Problems to solve:
a. In the passage on the dust collection unit, what is the relatively light dust separated by the filter 69 called?
b. List every component that the passage on the dust collection unit says the first separator 68 includes.

::: Passage shown :::

The dust collection unit 65 is provided side by side with the separation unit 64 and the communication passage 66. The dust collection unit 65 includes a filter chamber 72 for accommodating the filter 69 and a coarse-dust collecting chamber 71 for accumulating relatively heavy dust among the dust separated by the separation unit 64.
The relatively heavy dust separated by the first separator 68 is called coarse dust. The relatively light dust separated by the filter 69 is called fine dust. The coarse-dust collecting chamber 71 and the filter chamber 72 are collectively referred to as a dust collecting chamber 73.
The dust-containing air flowing from the connection port 18 to the primary dust container 13 is separated with the first separator 68 into coarse dust and the rest (i.e., air containing fine dust). The separated coarse dust is accumulated in the coarse-dust collecting chamber 71. The air containing fine dust separated with the first separator 68 flows into the filter chamber 72. The air flowing into the coarse-dust collecting chamber 71 also flows into the filter chamber 72. The air containing fine dust having flowed into the filter chamber 72 is separated into fine dust and air with the filter 69. The separated fine dust is captured with the filter 69 and accumulated in the filter chamber 72. The clean air having passed through the filter 69 is sucked into the primary electric blower 15 through the communication passage 66.
The first separator 68 includes a nozzle 75 connected to the connection port 18, a first mesh filter 77, and a primary filter frame 76 that includes the nozzle 75 inside and is in the shape of a truncated cone.
The nozzle 75 extends into a container body 78 from the suction port 78a of the container body 78 corresponding to the outer shell of the primary dust container 13.

::: Given data :::

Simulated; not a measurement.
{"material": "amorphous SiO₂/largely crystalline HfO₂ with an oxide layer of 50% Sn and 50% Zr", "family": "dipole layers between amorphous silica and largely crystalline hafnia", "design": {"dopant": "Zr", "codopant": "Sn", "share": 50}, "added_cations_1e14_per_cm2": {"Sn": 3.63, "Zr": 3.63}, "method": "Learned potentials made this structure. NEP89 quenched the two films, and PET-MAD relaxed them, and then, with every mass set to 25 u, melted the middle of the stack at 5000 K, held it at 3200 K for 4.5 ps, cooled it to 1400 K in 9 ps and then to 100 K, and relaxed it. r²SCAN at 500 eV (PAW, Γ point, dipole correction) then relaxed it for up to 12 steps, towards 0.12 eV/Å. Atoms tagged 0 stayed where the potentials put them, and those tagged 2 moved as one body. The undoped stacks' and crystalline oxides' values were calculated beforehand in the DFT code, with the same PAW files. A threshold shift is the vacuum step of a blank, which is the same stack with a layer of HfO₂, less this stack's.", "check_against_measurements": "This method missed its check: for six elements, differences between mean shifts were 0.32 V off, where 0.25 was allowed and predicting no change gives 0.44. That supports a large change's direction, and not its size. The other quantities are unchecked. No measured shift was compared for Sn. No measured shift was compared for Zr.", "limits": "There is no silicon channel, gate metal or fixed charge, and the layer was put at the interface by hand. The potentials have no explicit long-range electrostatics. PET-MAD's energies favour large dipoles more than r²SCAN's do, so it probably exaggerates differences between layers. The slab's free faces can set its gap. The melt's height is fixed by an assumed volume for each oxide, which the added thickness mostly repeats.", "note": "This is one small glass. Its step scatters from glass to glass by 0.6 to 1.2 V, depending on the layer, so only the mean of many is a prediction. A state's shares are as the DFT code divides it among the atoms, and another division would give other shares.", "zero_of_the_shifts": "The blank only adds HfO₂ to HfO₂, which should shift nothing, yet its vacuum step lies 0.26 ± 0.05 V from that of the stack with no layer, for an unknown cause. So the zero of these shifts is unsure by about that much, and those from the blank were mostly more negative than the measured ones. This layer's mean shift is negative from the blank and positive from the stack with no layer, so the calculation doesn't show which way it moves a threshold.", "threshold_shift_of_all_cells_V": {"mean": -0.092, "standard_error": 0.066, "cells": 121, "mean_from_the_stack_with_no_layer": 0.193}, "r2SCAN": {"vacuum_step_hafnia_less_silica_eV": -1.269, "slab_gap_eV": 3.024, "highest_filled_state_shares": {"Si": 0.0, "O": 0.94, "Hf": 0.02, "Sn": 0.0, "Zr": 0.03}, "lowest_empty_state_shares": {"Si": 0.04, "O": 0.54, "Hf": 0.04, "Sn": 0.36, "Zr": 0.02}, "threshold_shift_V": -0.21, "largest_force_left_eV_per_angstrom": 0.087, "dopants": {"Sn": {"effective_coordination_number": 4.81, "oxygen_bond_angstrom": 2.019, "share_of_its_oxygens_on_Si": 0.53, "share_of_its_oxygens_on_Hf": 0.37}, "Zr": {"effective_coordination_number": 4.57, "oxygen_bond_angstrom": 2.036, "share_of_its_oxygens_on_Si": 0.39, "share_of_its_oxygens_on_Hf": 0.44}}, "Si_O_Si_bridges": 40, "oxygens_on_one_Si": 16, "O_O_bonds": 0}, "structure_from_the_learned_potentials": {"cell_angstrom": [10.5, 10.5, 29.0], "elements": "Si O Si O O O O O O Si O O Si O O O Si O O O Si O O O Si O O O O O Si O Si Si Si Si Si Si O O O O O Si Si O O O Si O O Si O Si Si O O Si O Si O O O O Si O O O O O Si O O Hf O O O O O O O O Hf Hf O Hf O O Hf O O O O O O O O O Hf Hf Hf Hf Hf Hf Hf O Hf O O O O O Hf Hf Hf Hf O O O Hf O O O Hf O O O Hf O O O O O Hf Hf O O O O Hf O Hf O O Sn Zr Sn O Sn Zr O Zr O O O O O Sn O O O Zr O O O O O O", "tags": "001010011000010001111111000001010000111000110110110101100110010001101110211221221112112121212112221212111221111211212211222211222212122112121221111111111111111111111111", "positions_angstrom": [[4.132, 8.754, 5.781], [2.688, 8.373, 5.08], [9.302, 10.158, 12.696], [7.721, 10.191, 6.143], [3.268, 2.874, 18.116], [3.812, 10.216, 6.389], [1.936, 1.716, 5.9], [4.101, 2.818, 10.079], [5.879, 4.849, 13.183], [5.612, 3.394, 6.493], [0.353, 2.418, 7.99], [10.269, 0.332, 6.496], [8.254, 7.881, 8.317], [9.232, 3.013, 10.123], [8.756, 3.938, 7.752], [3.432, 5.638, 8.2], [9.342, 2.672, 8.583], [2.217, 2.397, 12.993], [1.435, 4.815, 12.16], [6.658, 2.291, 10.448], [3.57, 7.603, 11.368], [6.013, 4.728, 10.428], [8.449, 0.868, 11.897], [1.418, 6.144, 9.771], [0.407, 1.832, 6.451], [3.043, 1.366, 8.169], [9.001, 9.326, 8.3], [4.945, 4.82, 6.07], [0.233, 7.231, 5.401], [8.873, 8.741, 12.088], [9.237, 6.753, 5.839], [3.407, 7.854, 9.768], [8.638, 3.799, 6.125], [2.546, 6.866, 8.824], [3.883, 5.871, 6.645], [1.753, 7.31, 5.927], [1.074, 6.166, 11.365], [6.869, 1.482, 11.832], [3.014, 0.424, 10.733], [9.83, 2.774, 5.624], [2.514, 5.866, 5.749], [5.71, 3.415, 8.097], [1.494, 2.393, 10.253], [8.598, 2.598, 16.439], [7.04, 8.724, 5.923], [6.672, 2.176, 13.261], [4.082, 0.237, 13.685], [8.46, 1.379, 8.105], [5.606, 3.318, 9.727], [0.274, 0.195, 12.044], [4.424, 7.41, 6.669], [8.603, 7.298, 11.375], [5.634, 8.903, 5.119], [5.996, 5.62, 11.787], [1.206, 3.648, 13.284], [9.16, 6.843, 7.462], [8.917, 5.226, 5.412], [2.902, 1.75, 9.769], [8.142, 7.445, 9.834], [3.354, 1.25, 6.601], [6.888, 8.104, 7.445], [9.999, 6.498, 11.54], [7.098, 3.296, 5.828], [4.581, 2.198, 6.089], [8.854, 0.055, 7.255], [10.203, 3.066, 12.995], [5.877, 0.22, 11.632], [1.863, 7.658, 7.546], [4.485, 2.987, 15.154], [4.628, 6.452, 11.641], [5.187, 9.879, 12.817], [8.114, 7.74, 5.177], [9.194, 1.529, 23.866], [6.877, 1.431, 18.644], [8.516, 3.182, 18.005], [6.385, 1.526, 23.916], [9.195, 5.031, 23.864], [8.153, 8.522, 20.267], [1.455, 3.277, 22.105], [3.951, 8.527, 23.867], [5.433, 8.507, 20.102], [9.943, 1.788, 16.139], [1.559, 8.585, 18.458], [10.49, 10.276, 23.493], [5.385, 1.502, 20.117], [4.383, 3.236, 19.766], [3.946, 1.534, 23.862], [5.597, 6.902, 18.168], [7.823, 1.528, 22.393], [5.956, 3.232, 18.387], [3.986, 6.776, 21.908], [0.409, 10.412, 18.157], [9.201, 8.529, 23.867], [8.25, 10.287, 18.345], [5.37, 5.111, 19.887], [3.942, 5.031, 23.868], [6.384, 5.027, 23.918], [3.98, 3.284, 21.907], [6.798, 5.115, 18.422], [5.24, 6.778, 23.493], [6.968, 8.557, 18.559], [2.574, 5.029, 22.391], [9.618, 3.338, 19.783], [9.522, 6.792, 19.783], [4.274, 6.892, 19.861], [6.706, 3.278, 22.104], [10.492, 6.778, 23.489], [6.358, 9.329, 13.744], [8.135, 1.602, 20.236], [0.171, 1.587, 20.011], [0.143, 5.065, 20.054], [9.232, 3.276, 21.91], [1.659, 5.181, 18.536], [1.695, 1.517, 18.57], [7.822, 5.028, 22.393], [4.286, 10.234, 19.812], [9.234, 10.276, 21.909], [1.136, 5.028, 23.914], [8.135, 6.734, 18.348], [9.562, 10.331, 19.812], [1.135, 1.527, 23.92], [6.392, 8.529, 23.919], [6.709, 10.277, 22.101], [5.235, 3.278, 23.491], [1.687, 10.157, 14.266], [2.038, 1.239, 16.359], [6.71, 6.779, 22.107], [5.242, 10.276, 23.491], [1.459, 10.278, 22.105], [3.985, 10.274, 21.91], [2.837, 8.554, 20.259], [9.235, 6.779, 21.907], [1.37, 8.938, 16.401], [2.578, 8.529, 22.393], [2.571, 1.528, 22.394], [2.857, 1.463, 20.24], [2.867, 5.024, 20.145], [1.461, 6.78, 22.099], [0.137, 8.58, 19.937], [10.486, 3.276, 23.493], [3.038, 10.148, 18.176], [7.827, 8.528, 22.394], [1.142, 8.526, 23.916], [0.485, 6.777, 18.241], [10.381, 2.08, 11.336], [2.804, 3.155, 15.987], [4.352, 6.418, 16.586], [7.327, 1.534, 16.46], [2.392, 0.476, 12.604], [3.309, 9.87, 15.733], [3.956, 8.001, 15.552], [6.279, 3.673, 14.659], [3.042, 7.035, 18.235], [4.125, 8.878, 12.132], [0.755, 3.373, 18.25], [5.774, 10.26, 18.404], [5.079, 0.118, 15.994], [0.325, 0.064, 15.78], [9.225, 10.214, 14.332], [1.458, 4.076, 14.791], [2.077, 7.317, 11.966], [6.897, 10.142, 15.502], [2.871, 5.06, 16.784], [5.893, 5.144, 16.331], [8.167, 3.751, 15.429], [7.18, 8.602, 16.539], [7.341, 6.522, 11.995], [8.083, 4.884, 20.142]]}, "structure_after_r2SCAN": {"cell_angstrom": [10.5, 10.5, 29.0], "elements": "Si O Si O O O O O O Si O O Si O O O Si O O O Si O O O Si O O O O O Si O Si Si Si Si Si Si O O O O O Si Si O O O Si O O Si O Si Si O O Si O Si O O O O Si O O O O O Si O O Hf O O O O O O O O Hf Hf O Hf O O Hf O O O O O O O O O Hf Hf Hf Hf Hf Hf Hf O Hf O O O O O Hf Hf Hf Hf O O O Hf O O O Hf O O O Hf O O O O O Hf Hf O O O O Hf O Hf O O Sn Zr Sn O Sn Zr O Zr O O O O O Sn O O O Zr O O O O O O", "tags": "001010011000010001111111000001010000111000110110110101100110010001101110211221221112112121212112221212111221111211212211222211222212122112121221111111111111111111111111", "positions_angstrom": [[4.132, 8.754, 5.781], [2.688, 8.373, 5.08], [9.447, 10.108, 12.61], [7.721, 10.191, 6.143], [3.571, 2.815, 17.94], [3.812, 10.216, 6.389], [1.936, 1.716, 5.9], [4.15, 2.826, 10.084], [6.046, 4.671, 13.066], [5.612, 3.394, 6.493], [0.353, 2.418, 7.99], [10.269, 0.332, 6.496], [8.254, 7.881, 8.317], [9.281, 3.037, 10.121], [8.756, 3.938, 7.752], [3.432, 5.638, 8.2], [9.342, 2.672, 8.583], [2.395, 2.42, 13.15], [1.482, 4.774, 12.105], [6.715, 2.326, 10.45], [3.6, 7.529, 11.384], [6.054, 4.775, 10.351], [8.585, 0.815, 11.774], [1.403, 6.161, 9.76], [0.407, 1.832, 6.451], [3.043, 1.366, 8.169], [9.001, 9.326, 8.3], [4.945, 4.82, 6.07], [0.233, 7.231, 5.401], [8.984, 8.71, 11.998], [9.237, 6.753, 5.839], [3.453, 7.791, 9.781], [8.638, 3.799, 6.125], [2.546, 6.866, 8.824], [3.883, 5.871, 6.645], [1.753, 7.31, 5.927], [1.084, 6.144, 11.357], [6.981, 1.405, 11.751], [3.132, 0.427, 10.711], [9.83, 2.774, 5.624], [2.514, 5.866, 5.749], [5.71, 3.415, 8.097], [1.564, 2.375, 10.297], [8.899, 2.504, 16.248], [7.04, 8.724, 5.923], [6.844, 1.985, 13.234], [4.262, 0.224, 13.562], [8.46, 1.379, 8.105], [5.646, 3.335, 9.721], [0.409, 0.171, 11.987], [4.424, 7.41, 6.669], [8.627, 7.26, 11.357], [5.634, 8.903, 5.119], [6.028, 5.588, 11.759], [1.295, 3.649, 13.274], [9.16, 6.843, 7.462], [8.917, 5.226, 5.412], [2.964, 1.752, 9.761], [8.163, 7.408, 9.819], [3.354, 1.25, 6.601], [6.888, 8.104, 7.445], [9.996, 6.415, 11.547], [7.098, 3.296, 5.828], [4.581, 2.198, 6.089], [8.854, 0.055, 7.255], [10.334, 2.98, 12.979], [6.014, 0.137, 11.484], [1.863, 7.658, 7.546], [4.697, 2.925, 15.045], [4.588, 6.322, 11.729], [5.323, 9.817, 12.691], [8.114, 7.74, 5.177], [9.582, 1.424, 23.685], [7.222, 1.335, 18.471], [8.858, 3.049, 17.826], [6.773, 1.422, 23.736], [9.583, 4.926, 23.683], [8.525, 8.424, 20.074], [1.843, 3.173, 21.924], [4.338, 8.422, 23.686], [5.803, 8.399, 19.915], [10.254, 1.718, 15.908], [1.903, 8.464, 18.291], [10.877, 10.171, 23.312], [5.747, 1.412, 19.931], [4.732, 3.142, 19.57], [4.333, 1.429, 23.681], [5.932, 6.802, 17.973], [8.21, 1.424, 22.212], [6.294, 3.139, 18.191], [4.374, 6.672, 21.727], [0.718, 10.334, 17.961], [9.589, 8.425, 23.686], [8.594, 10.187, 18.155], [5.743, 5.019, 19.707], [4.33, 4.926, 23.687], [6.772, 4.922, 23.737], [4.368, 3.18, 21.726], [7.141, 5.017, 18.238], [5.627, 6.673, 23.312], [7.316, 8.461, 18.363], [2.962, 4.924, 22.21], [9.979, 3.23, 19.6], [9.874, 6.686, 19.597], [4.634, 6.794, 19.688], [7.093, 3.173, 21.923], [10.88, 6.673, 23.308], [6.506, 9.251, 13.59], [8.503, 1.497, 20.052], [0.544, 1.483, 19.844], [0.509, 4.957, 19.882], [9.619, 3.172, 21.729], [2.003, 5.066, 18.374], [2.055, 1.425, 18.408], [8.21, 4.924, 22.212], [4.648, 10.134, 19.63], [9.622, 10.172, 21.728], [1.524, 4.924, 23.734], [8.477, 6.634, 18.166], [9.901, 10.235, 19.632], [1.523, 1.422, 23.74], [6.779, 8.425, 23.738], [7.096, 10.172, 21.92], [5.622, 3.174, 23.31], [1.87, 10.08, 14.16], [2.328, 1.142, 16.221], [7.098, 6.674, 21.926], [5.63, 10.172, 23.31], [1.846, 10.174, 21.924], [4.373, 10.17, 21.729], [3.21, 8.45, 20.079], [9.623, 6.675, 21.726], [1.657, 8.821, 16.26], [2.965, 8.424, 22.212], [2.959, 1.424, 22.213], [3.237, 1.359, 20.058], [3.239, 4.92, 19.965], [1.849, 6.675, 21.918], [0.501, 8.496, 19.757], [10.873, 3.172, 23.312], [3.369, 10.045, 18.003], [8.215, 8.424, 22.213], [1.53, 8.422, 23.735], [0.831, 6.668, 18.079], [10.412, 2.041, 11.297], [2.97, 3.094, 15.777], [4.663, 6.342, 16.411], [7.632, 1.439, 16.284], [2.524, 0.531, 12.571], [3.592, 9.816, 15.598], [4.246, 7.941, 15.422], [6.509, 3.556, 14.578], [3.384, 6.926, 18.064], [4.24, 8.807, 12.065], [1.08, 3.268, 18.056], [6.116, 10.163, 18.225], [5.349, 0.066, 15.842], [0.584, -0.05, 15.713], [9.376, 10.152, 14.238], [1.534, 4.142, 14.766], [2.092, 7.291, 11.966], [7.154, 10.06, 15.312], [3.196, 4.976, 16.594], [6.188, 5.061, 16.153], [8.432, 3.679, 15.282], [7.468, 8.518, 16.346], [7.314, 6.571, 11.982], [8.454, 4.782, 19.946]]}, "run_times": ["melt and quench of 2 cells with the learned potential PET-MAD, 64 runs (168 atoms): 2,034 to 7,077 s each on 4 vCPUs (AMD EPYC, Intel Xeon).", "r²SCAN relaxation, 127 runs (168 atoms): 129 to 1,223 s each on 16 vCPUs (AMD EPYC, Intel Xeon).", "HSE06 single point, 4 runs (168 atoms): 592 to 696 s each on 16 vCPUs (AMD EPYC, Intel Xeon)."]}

:::

Completed exercise:
a. Fine dust.

b.
- Nozzle 75
- First mesh filter 77
- Primary filter frame 76